Last year, revenues broke $1 million, and this year, Frank hopes to grow that number to $1.5 million. But the possibility of a hefty margin tax begs the question: If a business is about to cross the million-dollar-revenue threshold, should it hold back?
“If I do $1.1 million, I would be lucky to turn that extra $100,000 into $20,000 in profit,” Frank said. “For me, it’s like, ‘Why bother?’”
As soon as a business brings in a cent above $1 million in revenue, it would be subjected to a 2 percent tax on the $1,000,000.01 brought in, regardless of how much — if any — is profit.
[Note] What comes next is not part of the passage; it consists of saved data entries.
Calculated properties

Crystal  Space group  Functional  Remark  Result  expt.
LiOH  R3m  DFT-r2SCAN  -  average volume per atom 7.6 Å³ per atom  LiOH (P4/nmm): volume = 9.08 Å³/atom (diffraction)
Nb3ICl6  #139  DFT-HSE06  -  calculated bandgap energy 1.04 eV  -
Cu: the Cu(111) surface with 1 Cl, 2 Cu and 1 S added, structure b65cc6  -  Ours   (PBEsol)  -  energy change from the start -0.77 eV  -
BaLa2Au3Ge3  #187  DFT-PBE  -  average volume per atom 25.7 Å³ per atom  -
ZnIn2O2Cl4  #12  vdW-DF-cx  -  net magnetization 0.00 μB per atom  -
InZrF7  #102  DFT-r2SCAN  -  ρ_calc 4.35 g cm⁻³; formation energy ΔE_cp relative to the most competing phases 29 meV/atom; E_coh per atom 5.05 eV per atom  -
Cs2CaI4  #139  DFT-r2SCAN  -  r2SCAN electronic dielectric constant 3.01  -
NbC/(AlN)_12/GaN (ε = −2.4%, In at channel plane no. 3)  -  Ours   (PBE)  planes in order from the GaN  sheet carrier density 21.8 10¹²/cm²; average barrier height 2.12 eV; minimum intralayer buckling δ_min of the nitride planes 0.61 angstrom; depth of the two-dimensional electron system (2DES) 5.96 angstrom; sub-band separation 1.17 eV  -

Because they don’t get to deduct the first $1 million in revenue, small businesses walking the $1 million line might then be encouraged to hold back growth, lest they be forced to pay a tax that could consume all their profit, or worse, put them in the red.
“Businesses that are right in that million-dollar-range will have decisions to make,” Frank said. “If we end up at $990,000 in December, it would make more sense to just close our doors for the month and for me to just pay my employees to stay home.”
Frank said he doesn’t want a “flawed” tax to dictate how he runs his business and he doesn’t plan on letting that happen.
“It’s not in my nature” to scale back, he said. “I’m still going to do the right thing by my people.”
Unlike many small businesses — such as mom-and-pop restaurants, locally-owned franchises and grocery stores — whose profit margins are slim and could be completely absorbed by the margin tax, Frank said the business he is in produces a “pretty good profit percentage.”
Even still, because the margin tax deals with revenue over profit, he would take a hard hit if the initiative passes. On the $500,000 in revenue his business will produce after the $1 million threshold, Frank estimates that he’ll make $75,000, but face a $24,000 margin-tax bill. That works out to a marginal tax rate of 32 percent of profit and is like an overall corporate tax rate of 10.6 percent. In comparison, high tax California’s corporate income tax is 8.86 percent.
“That’s just a huge percentage of the net profit,” Frank explained.
Because he doesn’t plan to lay off workers or cut wages, Frank said the tax would hit him and his family.
“It’ll be an extra ($24,000) direct tax on me,” he said. “I want the schools to have all the money they need, but putting a new tax on businesses that will result in parents being laid off isn’t the answer.”